Question: Whatever happened to the six von Trapp children whose family's story inspired The Sound of Music? Two boys and four girls, right? Did any of them go on to do more movies or television shows?
Answer: Though inspired by the true story of the von Trapp family, The Sound of Music (1965) fictionalized certain aspects of their story. The widowed Georg von Trapp actually had seven children from his marriage to his first wife, Agathe, who died of scarlet fever in 1922. The family later expanded to 10 after his 1927 marriage to aspiring nun Maria Augusta Kutschera, who originally came to work for him not as a governess to his entire brood but as a teacher for his ailing youngest daughter.
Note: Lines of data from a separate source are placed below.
Relaxed point defects in C7Hf2Al4Si2 (R-3m)

Each is one defect in a periodic cell, named by the atoms that it adds and removes. Nearby atoms may have rearranged, and its site needn't be the most stable one. Unless it was free, the lattice is the bulk crystal's, which may come from another functional.

Cu in place of one Hf atom (Al28C49CuHf13Si14), relaxed in r2SCAN:
105
Lattice="6.5142 5.6414 0 -8.1427 2.8207 0 -16.2855 -13.1634 18.6712" pbc="T T T"
C 0.019 0.023 0.012
C -1.653 2.826 0.011
C 0.004 5.643 0.003
C 3.27 5.619 0.012
Cu -4.879 4.705 0.849
Hf -6.491 1.917 1.379
Hf -3.26 1.934 1.388
Hf 0.051 1.86 1.389
Hf -1.666 4.704 1.377
Hf 1.65 4.667 1.378
Hf 4.846 4.672 1.387
C -8.161 0.916 2.724
C -1.627 0.941 2.724
C -4.896 0.972 2.724
C 0.034 3.758 2.724
C -6.574 3.729 2.787
C -3.199 3.726 2.786
C 3.261 3.829 2.786
Al -9.844 -0.049 3.607
Al -6.512 0.001 3.639
Al 1.711 2.782 3.608
Al -4.89 2.912 3.609
Al -3.267 0.044 3.659
Al -8.17 2.79 3.66
Al -1.583 2.812 3.659
C -8.13 -2.824 5.635
C -4.882 -2.82 5.61
C -9.77 -0.001 5.609
C -6.513 0.001 5.617
C -3.257 0.012 5.635
C -8.151 2.814 5.637
C -4.884 2.823 5.61
Si -9.77 -1.879 6.194
Si -6.5 -1.882 6.195
Si -3.255 -1.881 6.194
Si -8.149 0.931 6.196
Si -1.627 0.941 6.211
Si -4.888 0.952 6.196
Si -6.511 3.763 6.194
C -8.141 -4.7 8.082
C -13.027 -1.88 8.071
C -9.769 -1.88 8.07
C -6.508 -1.879 8.071
C -3.255 -1.879 8.07
C -8.142 0.937 8.072
C -4.887 0.944 8.071
Al -14.654 -2.823 8.398
Al -11.397 -2.818 8.403
Al -8.139 -2.817 8.401
Al -4.882 -2.82 8.403
Al -9.772 -0.001 8.405
Al -6.512 0.001 8.405
Al -3.259 0.001 8.402
Al -14.655 -4.701 10.263
Al -11.399 -4.699 10.266
Al -8.14 -4.701 10.26
Al -13.028 -1.88 10.262
Al -9.768 -1.88 10.267
Al -6.511 -1.88 10.266
Al -3.255 -1.878 10.266
C -13.027 -5.64 10.604
C -9.77 -5.639 10.605
C -14.655 -2.821 10.607
C -11.399 -2.818 10.605
C -8.139 -2.82 10.605
C -4.883 -2.821 10.605
C -9.77 0.001 10.605
Si -11.397 -8.461 12.477
Si -16.283 -5.64 12.477
Si -13.026 -5.64 12.476
Si -9.77 -5.64 12.476
Si -14.655 -2.82 12.478
Si -11.398 -2.819 12.477
Si -8.14 -2.82 12.476
C -13.025 -7.52 13.056
C -9.769 -7.52 13.057
C -14.654 -4.7 13.061
C -11.398 -4.7 13.056
C -8.14 -4.7 13.062
C -13.026 -1.879 13.062
C -9.769 -1.879 13.054
Al -19.539 -7.517 15.041
Al -16.282 -7.52 15.033
Al -13.025 -7.518 15.036
Al -9.77 -7.521 15.036
Al -14.652 -4.702 15.041
Al -11.395 -4.701 15.036
Al -8.142 -4.7 15.042
C -17.905 -8.464 15.939
C -14.654 -8.454 15.94
C -11.397 -8.453 15.947
C -16.287 -5.643 15.939
C -13.019 -5.642 15.947
C -9.774 -5.644 15.947
C -21.168 -8.46 15.955
Hf -16.277 -9.4 17.349
Hf -17.913 -6.585 17.349
Hf -14.658 -6.575 17.349
Hf -11.397 -6.58 17.347
Hf -22.793 -9.396 17.356
Hf -19.544 -9.399 17.353
Hf -13.023 -9.406 17.354
C -21.174 -10.398 18.628
C -14.702 -10.308 18.627
C -19.484 -7.494 18.626

Cu in place of one Al atom (Al27C49CuHf14Si14), relaxed in r2SCAN:
105
Lattice="6.5142 5.6414 0 -8.1427 2.8207 0 -16.2855 -13.1634 18.6712" pbc="T T T"
C 0 0 0.004
C 1.633 2.827 0.001
C 0.003 5.634 0.001
C 3.248 5.642 0
Hf -6.533 1.891 1.395
Hf -3.253 1.881 1.363
Hf 0 1.859 1.395
Hf -4.887 4.697 1.363
Hf -1.632 4.704 1.363
Hf 1.628 4.701 1.361
Hf 4.904 4.712 1.396
C -8.145 0.885 2.694
C -4.9 0.938 2.735
C -1.676 0.969 2.693
C 0.009 3.75 2.734
C -6.466 3.786 2.694
C -3.257 3.761 2.731
C 3.262 3.775 2.735
Al -9.765 0.008 3.644
Al -6.525 0.004 3.645
Al -3.247 0.008 3.645
Cu -8.142 2.82 3.556
Al -4.897 2.821 3.644
Al -1.624 2.81 3.644
Al 1.631 2.808 3.645
C -8.144 -2.82 5.616
C -4.882 -2.821 5.617
C -9.77 -0.002 5.616
C -6.515 -0.002 5.617
C -3.258 0.002 5.617
C -8.142 2.821 5.629
C -4.883 2.822 5.616
Si -9.771 -1.881 6.195
Si -6.515 -1.881 6.193
Si -3.256 -1.881 6.193
Si -4.885 0.941 6.193
Si -1.615 0.933 6.179
Si -8.143 0.954 6.179
Si -6.526 3.753 6.179
C -8.144 -4.7 8.064
C -13.027 -1.88 8.064
C -9.771 -1.881 8.068
C -6.514 -1.881 8.066
C -3.257 -1.88 8.066
C -8.143 0.939 8.064
C -4.886 0.94 8.066
Al -14.657 -2.821 8.382
Al -11.4 -2.821 8.396
Al -8.142 -2.821 8.397
Al -4.886 -2.821 8.395
Al -9.771 0.001 8.396
Al -6.515 0 8.395
Al -3.257 0 8.395
Al -14.657 -4.699 10.255
Al -11.4 -4.701 10.258
Al -8.141 -4.702 10.255
Al -13.03 -1.881 10.255
Al -9.771 -1.88 10.257
Al -6.514 -1.88 10.258
Al -3.257 -1.88 10.257
C -13.028 -5.641 10.6
C -9.771 -5.642 10.6
C -14.657 -2.821 10.603
C -11.4 -2.82 10.6
C -8.142 -2.821 10.6
C -4.886 -2.821 10.6
C -9.771 0.001 10.6
Si -11.4 -8.463 12.471
Si -16.285 -5.641 12.471
Si -13.029 -5.641 12.472
Si -9.771 -5.641 12.471
Si -14.658 -2.821 12.473
Si -11.401 -2.82 12.471
Si -8.143 -2.821 12.471
C -13.028 -7.522 13.055
C -9.771 -7.522 13.056
C -14.657 -4.702 13.057
C -11.4 -4.701 13.056
C -8.144 -4.702 13.056
C -13.029 -1.88 13.057
C -9.772 -1.88 13.055
Al -19.544 -7.521 15.035
Al -16.283 -7.524 15.035
Al -13.032 -7.522 15.035
Al -9.771 -7.522 15.035
Al -14.657 -4.703 15.035
Al -11.399 -4.7 15.035
Al -8.142 -4.698 15.035
C -21.173 -8.463 15.946
C -17.913 -8.46 15.945
C -14.657 -8.462 15.941
C -13.027 -5.643 15.945
C -11.4 -8.461 15.95
C -16.287 -5.643 15.95
C -9.77 -5.642 15.95
Hf -22.799 -9.402 17.34
Hf -19.543 -9.402 17.34
Hf -16.285 -9.404 17.348
Hf -13.027 -9.4 17.349
Hf -17.915 -6.582 17.34
Hf -14.66 -6.581 17.349
Hf -11.4 -6.58 17.34
C -21.172 -10.339 18.667
C -17.917 -10.346 18.668
C -19.539 -7.523 18.667

Cu in place of one Si atom (Al28C49CuHf14Si13, net moment 1.7 μB), relaxed in r2SCAN:
105
Lattice="6.5142 5.6414 0 -8.1427 2.8207 0 -16.2855 -13.1634 18.6712" pbc="T T T"
C 0 0.001 -0.001
C -4.886 2.821 -0.001
C -1.629 2.82 0
C -3.258 5.641 -0.001
C -0.001 5.642 0.001
C 3.259 5.641 -0.001
Hf -6.514 1.88 1.345
Hf -3.256 1.879 1.341
Hf 0.001 1.878 1.344
Hf -4.885 4.7 1.337
Hf -1.629 4.7 1.342
Hf 1.629 4.699 1.34
Hf 4.887 4.7 1.345
C -8.144 0.946 2.747
C -4.887 0.942 2.737
C -1.626 0.939 2.747
C -6.519 3.76 2.747
C -3.258 3.762 2.735
C 0 3.762 2.737
C 3.257 3.763 2.736
Al -9.774 -0.001 3.638
Al -6.513 -0.002 3.638
Al -3.26 0 3.638
Al -4.884 2.822 3.638
Al -1.63 2.823 3.638
Al 1.63 2.823 3.638
Al -8.143 2.821 3.664
C -8.146 -2.817 5.618
C -4.879 -2.816 5.617
C -9.772 -0.004 5.618
C -6.514 -0.008 5.617
C -3.265 0.005 5.617
C -4.882 2.822 5.617
C -8.143 2.821 5.674
Si -9.771 -1.88 6.208
Si -6.512 -1.885 6.208
Si -3.254 -1.875 6.208
Si -8.143 0.892 6.19
Si -4.891 0.941 6.208
Si -1.671 0.965 6.19
Si -6.472 3.786 6.19
Al -14.657 -2.82 8.02
C -8.15 -4.698 8.086
C -13.022 -1.875 8.086
C -9.771 -1.88 8.071
C -6.514 -1.883 8.07
C -3.255 -1.879 8.07
C -8.142 0.932 8.086
C -4.888 0.941 8.07
Al -11.396 -2.824 8.42
Al -8.142 -2.815 8.42
Al -4.884 -2.814 8.42
Al -9.776 -0.001 8.42
Al -6.509 -0.004 8.421
Al -3.264 -0.002 8.42
Al -14.656 -4.68 10.281
Al -11.402 -4.7 10.26
Al -8.125 -4.713 10.28
Al -13.047 -1.89 10.28
Al -9.771 -1.88 10.256
Al -6.514 -1.883 10.26
Al -3.254 -1.88 10.259
C -13.029 -5.643 10.588
C -9.772 -5.64 10.588
C -11.402 -2.821 10.587
C -8.141 -2.822 10.587
C -4.884 -2.821 10.588
C -9.77 0.002 10.587
C -14.657 -2.82 10.81
Si -16.301 -5.656 12.449
Si -11.38 -2.828 12.449
Si -8.146 -2.8 12.449
Si -11.377 -8.444 12.451
Si -13.024 -5.671 12.451
Si -9.799 -5.631 12.451
Cu -14.656 -2.821 12.7
C -13.013 -7.544 13.042
C -9.76 -7.499 13.042
C -11.426 -4.704 13.042
C -9.771 -1.881 13.04
C -14.66 -4.879 13.065
C -8.294 -4.61 13.065
C -12.873 -1.796 13.064
Al -19.533 -7.517 15.033
Al -16.286 -7.522 15.022
Al -13.029 -7.52 15.022
Al -9.772 -7.524 15.023
Al -14.657 -4.712 15.033
Al -11.398 -4.702 15.022
Al -8.151 -4.697 15.033
C -21.17 -8.463 15.906
C -17.912 -8.464 15.933
C -14.657 -8.462 15.934
C -11.399 -8.463 15.934
C -16.286 -5.644 15.933
C -13.027 -5.643 15.934
C -9.772 -5.643 15.934
Hf -22.804 -9.403 17.326
Hf -19.54 -9.403 17.324
Hf -16.287 -9.401 17.331
Hf -13.029 -9.397 17.324
Hf -17.914 -6.58 17.333
Hf -14.658 -6.581 17.331
Hf -11.4 -6.58 17.329
C -14.657 -10.344 18.669

Cu in place of one C atom (Al28C48CuHf14Si14), relaxed in r2SCAN:
105
Lattice="6.5142 5.6414 0 -8.1427 2.8207 0 -16.2855 -13.1634 18.6712" pbc="T T T"
Hf -6.516 1.884 1.31
Hf -3.259 1.885 1.298
Hf 0.002 1.881 1.31
Hf -4.881 4.705 1.294
Hf -1.628 4.7 1.298
Hf 1.63 4.703 1.291
Hf 4.888 4.706 1.31
C -4.887 0.94 2.716
C -3.255 3.76 2.701
C 0.005 3.757 2.716
C 3.261 3.764 2.716
C -8.141 0.949 2.775
C -1.618 0.935 2.775
C -6.521 3.755 2.776
Al -9.786 -0.014 3.572
Al -6.499 -0.019 3.575
Al -3.278 -0.002 3.575
Al -4.864 2.815 3.572
Al -1.631 2.842 3.572
Al 1.641 2.841 3.575
Al -8.141 2.821 3.656
C -4.819 -2.755 5.565
C -8.16 -2.748 5.562
C -9.82 -0.053 5.562
C -6.486 -0.087 5.565
C -3.342 0.023 5.565
C -4.811 2.803 5.562
Si -12.707 -1.702 6.118
Si -8.145 0.576 6.118
Si -1.939 1.128 6.119
Si -9.769 -1.879 6.193
Si -6.48 -1.918 6.2
Si -3.236 -1.833 6.2
Si -4.932 0.933 6.2
Cu -8.14 2.821 6.404
C -8.069 -4.746 7.88
C -13.101 -1.917 7.879
C -8.135 1.026 7.879
C -9.768 -1.879 8.073
C -6.522 -1.866 8.072
C -3.26 -1.895 8.072
C -4.866 0.945 8.072
Al -8.124 -2.877 8.428
Al -4.908 -2.868 8.426
Al -11.455 -2.804 8.428
Al -9.726 0.045 8.428
Al -6.54 0.048 8.426
Al -3.199 0.003 8.426
Al -14.653 -2.819 8.715
Al -11.388 -4.702 10.228
Al -9.768 -1.879 10.214
Al -6.513 -1.869 10.228
Al -3.261 -1.885 10.228
C -9.774 -5.651 10.592
C -13.012 -5.638 10.592
C -11.383 -2.829 10.592
C -8.138 -2.802 10.592
C -4.89 -2.808 10.593
C -9.784 -0.006 10.592
Al -14.658 -4.729 10.704
Al -8.164 -4.681 10.703
C -14.654 -2.819 10.655
Al -12.998 -1.867 10.701
Si -11.404 -8.404 12.486
Si -16.346 -5.671 12.483
Si -12.973 -5.661 12.486
Si -9.813 -5.674 12.486
Si -11.338 -2.857 12.483
Si -8.136 -2.748 12.484
Si -14.654 -2.818 12.573
C -14.66 -4.714 12.994
C -8.151 -4.687 12.994
C -13.01 -1.875 12.995
C -13.021 -7.506 13.057
C -9.782 -7.522 13.057
C -11.388 -4.709 13.056
C -9.769 -1.878 13.057
Al -19.528 -7.514 15.027
Al -14.658 -4.712 15.026
Al -8.152 -4.693 15.027
Al -16.285 -7.52 15.051
Al -13.024 -7.518 15.051
Al -9.772 -7.52 15.051
Al -11.396 -4.702 15.051
C -21.169 -8.46 15.851
C -17.916 -8.458 15.889
C -14.655 -8.463 15.889
C -11.398 -8.463 15.89
C -16.282 -5.637 15.889
C -13.031 -5.636 15.891
C -9.766 -5.637 15.89
Hf -22.797 -9.403 17.321
Hf -19.541 -9.403 17.314
Hf -16.284 -9.404 17.321
Hf -13.025 -9.403 17.315
Hf -17.913 -6.581 17.328
Hf -14.655 -6.581 17.321
Hf -11.397 -6.582 17.327
C -21.171 -10.341 18.648
C -17.911 -10.342 18.648
C -14.656 -10.346 18.645
C -19.543 -7.519 18.648
C -16.286 -7.518 18.648
C -13.023 -7.523 18.645
C -9.768 -7.52 18.652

In order, the children were Rupert, Agathe, Maria, Werner, Hedwig, Johanna, Martina, Rosmarie, Eleonore and Johannes. As in The Sound of Music, the Trapp Family Singers won first place in the Salzburg Music Festival in 1936 and became a successful touring act in Europe. When the Nazi's rise to power forced them to leave Austria, they went to Italy and then to the United States on tourist visas. They toured the U.S. successfully for several years, with frequent European sojourns as they worked out their immigration issues. In the early 1940s they bought a farm in Stowe, Vermont, and ran a music camp between touring engagements. The farm eventually became the Trapp Family Lodge, an "Austrian-style" resort that's still in operation today. Maria, who died in 1987, ran the lodge for many years. The Trapp Family Singers stopped touring in 1955, and in the ensemble's last years, most of the performers weren't actually members of the Trapp family. It appears that none of the von Trapp children pursued careers in entertainment, though Hedwig, who died in 1972, carried on the family's musical tradition as a teacher. Johannes took over managing the lodge from his mother; Rupert, who died in 1992, became a doctor; Agathe taught kindergarten; Maria became a missionary in New Guinea; Werner was a farmer; and Johanna and Martina got married and didn't work outside the home. Johanna moved back to Austria with her husband, where she died in 1994, while Martina died in childbirth in 1952 in the U.S. I don't know what paths Rosmarie and Eleonore pursued.